Uploaded image for project: 'MariaDB Server'
  1. MariaDB Server
  2. MDEV-12933

sort out the compression library chaos

Details

    Description

      As MariaDB is getting more storage engines and as they're getting more features, MariaDB can optionally use more and more compression libraries for various purposes.

      InnoDB, TokuDB, RocksDB — they all can use different sets of compression libraries. Compiling them all in would result in a lot of run-time/rpm/deb dependencies, most of which will be never used by most of the users. Not compiling them in, would result in requests to compile them in. While most users don't use all these libraries, many users use some of these libraries.

      A solution could be to load these libraries on request, without creating a packaging dependency. There are different ways to do it

      • hide all compression libraries behind a single unified compression API. Either develop our own or use something like Squash. This would require changing all engines to use this API
      • use the same approach as in server services — create a service per compression library, a service implementation will just return an error code for any function invocation if the corresponding library is not installed. this way — may be — we could avoid modifying all affected storage engines

      Attachments

        Issue Links

          Activity

            greenman Ian Gilfillan added a comment -

            For those wanting to try it out, this is now available as a preview release. See https://mariadb.org/10-7-preview-feature-provider-plugins/ and https://mariadb.com/kb/en/compression-plugins/.

            greenman Ian Gilfillan added a comment - For those wanting to try it out, this is now available as a preview release. See https://mariadb.org/10-7-preview-feature-provider-plugins/ and https://mariadb.com/kb/en/compression-plugins/ .
            elenst Elena Stepanova added a comment - - edited

            As far as I can tell for now, the functionality works as planned and thus can be pushed into 10.7 and released with 10.7.1.

            "As planned" also implies that we are knowingly breaking compatiblity to some extent, hopefully for the greater good in future. We can't know how many users will be affected, it depends on how much the non-zlib compression is currently used.
            Thus every effort should be made to document it and make it clear and visible to users.
            Here are some notes, they are far from complete.

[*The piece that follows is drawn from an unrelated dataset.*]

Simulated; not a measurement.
{"material": "Os(0001) on TaN-ended TaN(0001) (ε-TaN structure)", "family": "metal films on conducting carbides and nitrides", "design": {"metal": "Os(0001)", "substrate": "epsilon-TaN(0001):TaN"}, "interface": "Os(0001) on TaN-ended TaN(0001) (ε-TaN structure)", "metal_structure": "hcp", "model": "A clean film on a clean face, at 0 K. It is strained to a common cell with at least six of its atoms to a layer, and never to a smaller one or a multiple of that, even where the two lattices match, so it usually meets the face at many different sites. The work of adhesion is the work to part them, or twice the metal's surface energy if that is less. The contact angle follows from it by the Young–Dupré equation.", "method": "r²SCAN+rVV10 with PAW at 450 eV, in the DFT code. The learned potential PET-MAD searched for the face's reconstruction and the film's placing, and DFT relaxed the lowest that it found, with the ceramic's lower half held and the film's outer layers rigid. There is no dipole correction. Each material's crystal and surface energy, and an insulator's band edges, were calculated once beforehand, and aren't among this design's timed runs.", "check_against_measurements": {"summary": "The work of adhesion was compared with published wetting, mostly read at second hand (Samsonov 1980, Xiao 1996, Nicholas 1998, Frage 2002, and others). Nearly all is of liquid drops, whose works were divided by 0.78, the median ratio of the liquids' measured tensions to the calculated surface energies. Only six pairs on these crystals were scored, too few for a verdict. Changes between Ag, Cu, Co and Ni on TiN were 0.89 J/m² off, against 1.68 for predicting none. The one change of substrate was 2.7 J/m² off, against a single doubtful angle for Co on ZrN, so the least change is supported only for a change of metal. On TiN and TiC, Ag, Cu, Co and Sn came out 0.5 to 1.2 J/m² too high. Pairs that reacted in the laboratory or were disputed were left out, though some are allowed here, such as Co on TiC. The angle was not scored, and the height is unchecked. Those six are all on the rock salt structure. Two that were found later, Cu on Mo₂C and Ag on Ti₂SnC, were missed by 0.1 and 0.2 J/m². The second was calculated to wet fully, so its value is just twice silver's surface energy. The other structures are unchecked, as are films of Sb, Bi and compounds.", "properties": {"work of adhesion": {"bar": "missed, with an error in a change of 1.30 J/m² where at most 0.45 was allowed, on 4 independent changes where 8 were needed", "least_change_taken_as_resolved": "1.5 J/m²"}}}, "warnings": ["This face's ending names its highest atoms, or an ionic crystal's highest cation, which needn't make up its whole outer plane."], "work_of_adhesion_J_per_m2": 3.1, "work_to_part_J_per_m2": 3.1, "work_to_part_before_sides_relax_J_per_m2": 4.09, "work_to_part_by_PET_MAD_J_per_m2": 2.24, "given_back_as_sides_relax_J_per_m2": {"film": 0.44, "ceramic": 0.55}, "contact_angle_degrees": 99, "metal_surface_energy_J_per_m2": 3.64, "ceramic_surface_energy_mean_of_both_faces_J_per_m2": 3.96, "first_layer_above_highest_ceramic_atom_angstrom": 2.03, "first_layer_to_nearest_ceramic_atom": {"Os–Ta": {"least_angstrom": 2.48, "mean_angstrom": 2.98, "film_atoms": 18, "film_atoms_near_the_least": 5, "near_means_within_angstrom": 0.35}, "Os–N": {"least_angstrom": 2.04, "mean_angstrom": 2.28, "film_atoms": 18, "film_atoms_near_the_least": 15, "near_means_within_angstrom": 0.35}}, "in_the_top_angstrom_of_a_cell_of_the_bare_face": "1 Ta and 3 N", "area_angstrom2": 116.6, "film_principal_strains": [0.0645, -0.0574], "angle_as_laid_between_film_shortest_in_plane_bond_and_face_shortest_repeat_degrees": 0.0, "k_mesh": [5, 1, 1], "crystals": ["TaN is indexed in P-62m, with a = 5.189 Å, c = 2.904 Å, as DFT relaxed it. It started from the Crystallography Open Database's entry 2106407, which PET-MAD relaxed first."], "structure_relaxed_by_PET_MAD": {"cell_angstrom": [[5.189, 0.0, 0.0], [2.594, 22.469, 0.0], [0.0, 0.0, 26.791]], "elements": ["Ta", "Ta", "Ta", "Ta", "Ta", "N", "N", "N", "N", "N", "N", "N", "N", "N", "N", "N", "N", "N", "N", "N", "Ta", "Ta", "Ta", "Ta", "Ta", "Ta", "Ta", "Ta", "Ta", "Ta", "Ta", "Ta", "Ta", "Ta", "Ta", "N", "N", "N", "N", "N", "N", "N", "N", "N", "N", "N", "N", "N", "N", "N", "Ta", "Ta", "Ta", "Ta", "Ta", "Ta", "Ta", "Ta", "Ta", "Ta", "Ta", "Ta", "Ta", "Ta", "Ta", "N", "N", "N", "N", "N", "N", "N", "N", "N", "N", "N", "N", "N", "N", "N", "Ta", "Ta", "Ta", "Ta", "Ta", "Ta", "Ta", "Ta", "Ta", "Ta", "Os", "Os", "Os", "Os", "Os", "Os", "Os", "Os", "Os", "Os", "Os", "Os", "Os", "Os", "Os", "Os", "Os", "Os", "Os", "Os", "Os", "Os", "Os", "Os", "Os", "Os", "Os", "Os", "Os", "Os", "Os", "Os", "Os", "Os", "Os", "Os", "Os", "Os", "Os", "Os", "Os", "Os", "Os", "Os", "Os", "Os", "Os", "Os", "Os", "Os", "Os", "Os", "Os", "Os", "Os", "Os", "Os", "Os", "Os", "Os", "Os", "Os", "Os", "Os", "Os", "Os", "Os", "Os", "Os", "Os", "Os", "Os"], "positions_angstrom": [[2.558, 13.469, 12.62], [5.165, 18.04, 12.633], [5.378, -0.156, 12.698], [2.652, 4.724, 12.713], [5.072, 8.871, 12.623], [4.581, 13.48, 12.668], [7.203, 18.03, 12.677], [2.166, 0.102, 12.644], [4.613, 4.351, 12.67], [1.904, 8.954, 12.675], [4.135, 10.658, 12.66], [6.764, 15.253, 12.674], [4.159, 19.871, 12.691], [4.487, 1.597, 12.718], [1.36, 6.288, 12.681], [1.543, 11.709, 12.672], [4.183, 16.272, 12.662], [6.744, 20.72, 12.672], [1.796, 2.912, 12.63], [3.971, 7.046, 12.693], [2.548, 10.451, 11.327], [5.181, 14.988, 11.328], [2.597, 19.501, 11.322], [2.746, 1.54, 11.343], [5.101, 5.94, 11.307], [5.153, 11.965, 11.327], [2.586, 16.506, 11.327], [5.228, 21.01, 11.301], [5.302, 2.963, 11.342], [2.478, 7.469, 11.317], [2.581, 13.478, 9.787], [5.185, 17.994, 9.788], [0.048, -0.016, 9.764], [2.603, 4.522, 9.754], [5.146, 8.956, 9.784], [4.606, 13.481, 9.816], [7.21, 17.985, 9.807], [2.068, 0.04, 9.815], [4.621, 4.452, 9.804], [1.982, 8.986, 9.801], [4.163, 10.723, 9.814], [6.769, 15.239, 9.812], [4.177, 19.752, 9.804], [4.254, 1.73, 9.817], [1.536, 6.242, 9.794], [1.566, 11.723, 9.814], [4.177, 16.237, 9.814], [6.78, 20.725, 9.79], [1.657, 2.763, 9.824], [4.122, 7.201, 9.806], [2.594, 10.486, 8.369], [5.189, 14.979, 8.369], [2.594, 19.473, 8.369], [2.594, 1.498, 8.369], [5.189, 5.992, 8.369], [5.189, 11.984, 8.369], [2.594, 16.477, 8.369], [5.189, 20.971, 8.369], [5.189, 2.996, 8.369], [2.594, 7.49, 8.369], [2.594, 13.482, 6.877], [5.189, 17.976, 6.877], [5.189, 0.001, 6.877], [2.594, 4.494, 6.877], [5.189, 8.988, 6.877], [4.623, 13.482, 6.921], [7.217, 17.976, 6.921], [2.028, 0.001, 6.921], [4.623, 4.495, 6.921], [2.028, 8.988, 6.921], [4.174, 10.745, 6.923], [6.769, 15.239, 6.923], [4.174, 19.732, 6.923], [4.174, 1.757, 6.923], [1.58, 6.251, 6.923], [1.58, 11.725, 6.92], [4.174, 16.219, 6.92], [6.768, 20.713, 6.92], [1.58, 2.737, 6.92], [4.174, 7.231, 6.92], [2.595, 10.487, 5.5], [5.19, 14.981, 5.5], [2.595, 19.475, 5.5], [2.595, 1.499, 5.5], [5.19, 5.993, 5.5], [5.187, 11.984, 5.5], [2.592, 16.478, 5.5], [5.187, 20.972, 5.5], [5.187, 2.997, 5.5], [2.592, 7.49, 5.5], [12.853, 23.802, 14.862], [10.331, 23.089, 14.608], [9.599, 25.672, 14.671], [12.308, 26.397, 14.755], [11.382, 28.889, 14.758], [10.01, 31.157, 14.776], [13.975, 28.595, 14.734], [12.648, 31.089, 15.054], [11.543, 33.478, 14.751], [10.224, 36.02, 15.069], [14.142, 33.682, 14.766], [12.79, 35.942, 14.769], [11.734, 38.495, 14.766], [10.39, 40.752, 14.755], [14.306, 38.33, 14.74], [13.046, 40.946, 15.062], [11.83, 43.132, 14.737], [14.444, 43.285, 14.746], [9.29, 22.591, 16.866], [11.909, 22.449, 16.899], [10.944, 24.897, 16.729], [13.541, 25.315, 16.938], [12.512, 27.819, 16.876], [11.254, 30.19, 17.012], [9.923, 27.558, 16.851], [13.92, 30.067, 16.989], [12.742, 32.714, 16.986], [11.538, 35.065, 16.996], [10.14, 32.687, 16.902], [14.077, 35.069, 17.004], [12.972, 37.569, 16.907], [11.73, 39.998, 16.993], [10.391, 37.693, 16.989], [14.374, 40.034, 17.006], [13.18, 42.663, 16.997], [10.573, 42.47, 16.896], [13.417, 23.483, 19.135], [10.823, 23.483, 19.135], [9.67, 25.98, 19.135], [12.264, 25.98, 19.135], [11.111, 28.476, 19.135], [9.958, 30.973, 19.135], [13.706, 28.476, 19.135], [12.553, 30.973, 19.135], [11.4, 33.469, 19.135], [10.246, 35.966, 19.135], [13.994, 33.469, 19.135], [12.841, 35.966, 19.135], [11.688, 38.462, 19.135], [10.535, 40.959, 19.135], [14.282, 38.462, 19.135], [13.129, 40.959, 19.135], [11.976, 43.455, 19.135], [14.57, 43.455, 19.135], [9.478, 22.651, 21.291], [12.072, 22.651, 21.291], [10.919, 25.147, 21.291], [13.514, 25.147, 21.291], [12.36, 27.644, 21.291], [11.207, 30.14, 21.291], [9.766, 27.644, 21.291], [13.802, 30.14, 21.291], [12.649, 32.637, 21.291], [11.496, 35.134, 21.291], [10.054, 32.637, 21.291], [14.09, 35.134, 21.291], [12.937, 37.63, 21.291], [11.784, 40.127, 21.291], [10.342, 37.63, 21.291], [14.378, 40.127, 21.291], [13.225, 42.623, 21.291], [10.631, 42.623, 21.291]]}, "structure_relaxed_by_DFT": {"cell_angstrom": [[5.189, 0.0, 0.0], [2.594, 22.469, 0.0], [0.0, 0.0, 26.791]], "elements": ["Ta", "Ta", "Ta", "Ta", "Ta", "N", "N", "N", "N", "N", "N", "N", "N", "N", "N", "N", "N", "N", "N", "N", "Ta", "Ta", "Ta", "Ta", "Ta", "Ta", "Ta", "Ta", "Ta", "Ta", "Ta", "Ta", "Ta", "Ta", "Ta", "N", "N", "N", "N", "N", "N", "N", "N", "N", "N", "N", "N", "N", "N", "N", "Ta", "Ta", "Ta", "Ta", "Ta", "Ta", "Ta", "Ta", "Ta", "Ta", "Ta", "Ta", "Ta", "Ta", "Ta", "N", "N", "N", "N", "N", "N", "N", "N", "N", "N", "N", "N", "N", "N", "N", "Ta", "Ta", "Ta", "Ta", "Ta", "Ta", "Ta", "Ta", "Ta", "Ta", "Os", "Os", "Os", "Os", "Os", "Os", "Os", "Os", "Os", "Os", "Os", "Os", "Os", "Os", "Os", "Os", "Os", "Os", "Os", "Os", "Os", "Os", "Os", "Os", "Os", "Os", "Os", "Os", "Os", "Os", "Os", "Os", "Os", "Os", "Os", "Os", "Os", "Os", "Os", "Os", "Os", "Os", "Os", "Os", "Os", "Os", "Os", "Os", "Os", "Os", "Os", "Os", "Os", "Os", "Os", "Os", "Os", "Os", "Os", "Os", "Os", "Os", "Os", "Os", "Os", "Os", "Os", "Os", "Os", "Os", "Os", "Os"], "positions_angstrom": [[2.562, 13.484, 12.526], [5.206, 17.987, 12.553], [5.303, -0.073, 12.596], [2.62, 4.604, 12.614], [5.121, 8.978, 12.538], [4.599, 13.489, 12.63], [7.244, 18.016, 12.63], [2.116, 0.044, 12.617], [4.596, 4.406, 12.636], [1.952, 8.963, 12.636], [4.107, 10.732, 12.622], [6.75, 15.271, 12.627], [4.214, 19.799, 12.644], [4.36, 1.642, 12.722], [1.462, 6.242, 12.637], [1.53, 11.707, 12.63], [4.174, 16.238, 12.627], [6.796, 20.726, 12.631], [1.696, 2.851, 12.633], [4.073, 7.171, 12.669], [2.549, 10.466, 11.31], [5.182, 14.984, 11.31], [2.629, 19.495, 11.314], [2.683, 1.537, 11.348], [5.124, 5.965, 11.326], [5.152, 11.985, 11.313], [2.599, 16.498, 11.312], [5.237, 20.991, 11.299], [5.251, 2.965, 11.337], [2.523, 7.477, 11.324], [2.581, 13.481, 9.751], [5.195, 17.985, 9.756], [0.034, -0.001, 9.766], [2.598, 4.506, 9.748], [5.16, 8.972, 9.757], [4.616, 13.482, 9.805], [7.23, 17.982, 9.806], [2.068, 0.022, 9.816], [4.625, 4.474, 9.809], [2.006, 8.981, 9.803], [4.156, 10.744, 9.807], [6.764, 15.25, 9.803], [4.186, 19.749, 9.797], [4.208, 1.749, 9.817], [1.55, 6.25, 9.807], [1.561, 11.718, 9.806], [4.175, 16.222, 9.806], [6.789, 20.715, 9.8], [1.614, 2.746, 9.823], [4.14, 7.208, 9.809], [2.594, 10.486, 8.369], [5.189, 14.979, 8.369], [2.594, 19.473, 8.369], [2.594, 1.498, 8.369], [5.189, 5.992, 8.369], [5.189, 11.984, 8.369], [2.594, 16.477, 8.369], [5.189, 20.971, 8.369], [5.189, 2.996, 8.369], [2.594, 7.49, 8.369], [2.594, 13.482, 6.877], [5.189, 17.976, 6.877], [5.189, 0.001, 6.877], [2.594, 4.494, 6.877], [5.189, 8.988, 6.877], [4.623, 13.482, 6.921], [7.217, 17.976, 6.921], [2.028, 0.001, 6.921], [4.623, 4.495, 6.921], [2.028, 8.988, 6.921], [4.174, 10.745, 6.923], [6.769, 15.239, 6.923], [4.174, 19.732, 6.923], [4.174, 1.757, 6.923], [1.58, 6.251, 6.923], [1.58, 11.725, 6.92], [4.174, 16.219, 6.92], [6.768, 20.713, 6.92], [1.58, 2.737, 6.92], [4.174, 7.231, 6.92], [2.595, 10.487, 5.5], [5.19, 14.981, 5.5], [2.595, 19.475, 5.5], [2.595, 1.499, 5.5], [5.19, 5.993, 5.5], [5.187, 11.984, 5.5], [2.592, 16.478, 5.5], [5.187, 20.972, 5.5], [5.187, 2.997, 5.5], [2.592, 7.49, 5.5], [12.892, 23.726, 14.877], [10.404, 23.075, 14.507], [9.561, 25.652, 14.673], [12.27, 26.36, 14.693], [11.319, 28.821, 14.742], [9.954, 31.154, 14.725], [13.943, 28.513, 14.693], [12.582, 30.99, 14.963], [11.538, 33.41, 14.711], [10.204, 35.98, 15.0], [14.14, 33.691, 14.721], [12.75, 35.932, 14.727], [11.726, 38.495, 14.719], [10.334, 40.716, 14.703], [14.298, 38.3, 14.721], [12.979, 40.971, 14.987], [11.835, 43.198, 14.742], [14.47, 43.267, 14.71], [9.329, 22.614, 16.805], [11.91, 22.45, 16.864], [10.942, 24.915, 16.693], [13.531, 25.276, 16.902], [12.432, 27.753, 16.828], [11.209, 30.175, 16.941], [9.845, 27.536, 16.847], [13.856, 30.024, 16.917], [12.703, 32.627, 16.9], [11.504, 35.034, 16.929], [10.095, 32.66, 16.849], [14.055, 35.072, 16.934], [12.936, 37.564, 16.852], [11.701, 39.997, 16.918], [10.356, 37.643, 16.92], [14.327, 40.026, 16.912], [13.181, 42.637, 16.938], [10.566, 42.484, 16.859], [13.383, 23.46, 19.033], [10.789, 23.46, 19.033], [9.636, 25.956, 19.033], [12.23, 25.956, 19.033], [11.077, 28.453, 19.033], [9.924, 30.95, 19.033], [13.672, 28.453, 19.033], [12.518, 30.95, 19.033], [11.365, 33.446, 19.033], [10.212, 35.943, 19.033], [13.96, 33.446, 19.033], [12.807, 35.943, 19.033], [11.654, 38.439, 19.033], [10.5, 40.936, 19.033], [14.248, 38.439, 19.033], [13.095, 40.936, 19.033], [11.942, 43.432, 19.033], [14.536, 43.432, 19.033], [9.443, 22.628, 21.188], [12.038, 22.628, 21.188], [10.885, 25.124, 21.188], [13.479, 25.124, 21.188], [12.326, 27.621, 21.188], [11.173, 30.117, 21.188], [9.732, 27.621, 21.188], [13.768, 30.117, 21.188], [12.614, 32.614, 21.188], [11.461, 35.11, 21.188], [10.02, 32.614, 21.188], [14.056, 35.11, 21.188], [12.903, 37.607, 21.188], [11.75, 40.104, 21.188], [10.308, 37.607, 21.188], [14.344, 40.104, 21.188], [13.191, 42.6, 21.188], [10.596, 42.6, 21.188]]}, "run_times": ["search of a film's placings with PET-MAD (162 atoms): 165 s on 16 vCPUs (AMD EPYC).", "r²SCAN+rVV10 relaxation of a slab, 5 runs (72 to 162 atoms): 56 to 650 s each on 16 vCPUs (AMD EPYC, Intel Xeon)."]}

To be updated (serg, marko, feel free to edit as you deem fit).

            General server considerations

            If the server upgrade is performed in a usual manner (by replacing existing packages with new ones), all tables compressed with non-zlib compression algorithms will inevitably become unreadable.
            If the user knows in advance which algorithms are in use, the corresponding provider_xxxx packages should be installed right away.
            In any case, after the upgrade is performed, mysql_upgrade must be run – it must be run in any case, but this time it is highly recommended to run it manually, even with --force option if it claims it has already been done, and inspect the output – the exit code cannot be relied upon. Alternatively, mysqlcheck --all-databases can be run.
            If there is a problem with compression algorithms, it will demonstrate as something like

            Warning  : MariaDB tried to use the LZMA compression, but its provider plugin is not loaded
            Error    : Table 'test.t' doesn't exist in engine
            status   : Operation failed
            

            or

            Error    : Table test/t is compressed with lzma, which is not currently loaded. Please load the lzma provider plugin to open the table
            error    : Corrupt
            

            for each affected table. The user needs to pay attention to the mentioned algorithms and install all corresponding provider_xxxx packages.
            After plugin installation, the server will need to be restarted.
            Naturally until the tables are brought back to order, all incoming traffic must be disabled.

            Uninstallation of providers at runtime should be done with caution. Algorithms are still available till server restart, which can create false impression that the tables remain functional (not just to users, but to tools like MariaBackup or mysqldump).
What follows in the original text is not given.